Last week I presented on “Building Distributed Applications That Don’t Suck” twice at the ADUG conferences in Melbourne and Canberra. As the name may suggest, it’s a heavily opinionated session about the common mistakes people make when building distributed systems, and some techniques you can use to avoid the mistakes.
One of the great things about opinionated sessions is that they spark arguments, and I have thoroughly enjoyed the discussions that started during the breaks between sessions and that have continued on in email since then. One of those discussions has been around distributed transactions, and my advice to actively look for opportunities to avoid them. In the session I discussed how, where the business rules allowed, you could use things like Idempotency and even ordering of inserts to avoid the cost of a distributed transaction. However, it was the topic of Eventual Consistency that caused the most angst.
In a single RDBMS, we’re very often taught to wrap changes in a transaction, so that they succeed or fail as a single unit. It’s also through transactions that we can control the visibility of changes. This is all about ensuring that outside the bounds of that transaction, our data is consistent. All hail ACID!
However in a distributed environment, this strong pursuit of consistency comes at the cost of either availability or partition tolerance (see the CAP Theorem). Hence the idea that where you see an opportunity to tolerate an inconsistent state for awhile, you may benefit from taking advantage of it.

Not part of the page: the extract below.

DFT results

AlCoCu$_2$ (P4mm); MACE-MPA-0 (machine-learned potential); shear modulus (Hill average) 52.30 GPa; Young's modulus (Hill average) 140.8 GPa; elastic constant C11 166.7 GPa; elastic constant C12 147.3 GPa; elastic constant C13 135.1 GPa; elastic constant C33 207.4 GPa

This can be hard to swallow initially, as a number of people made clear. I struggled with it when I was first introduced to the idea. It doesn’t apply everywhere, there are some business processes where you absolutely need immediate consistency, however over time I’ve been surprised at how often I can either relax the consistency for a particular process, or at least minimize the scope of the data that needed to be immediately consistent.
The discussion of Eventual Consistency has had a revival of late with the rise of NoSQL databases, and one of the better discussions I’ve heard is on an episode of Software Engineering Radio with Dwight Merriman from 10Gen, the folks behind MongoDB. If this is new territory for you, and you don’t mind having your assumptions challenged, I recommend you have a listen.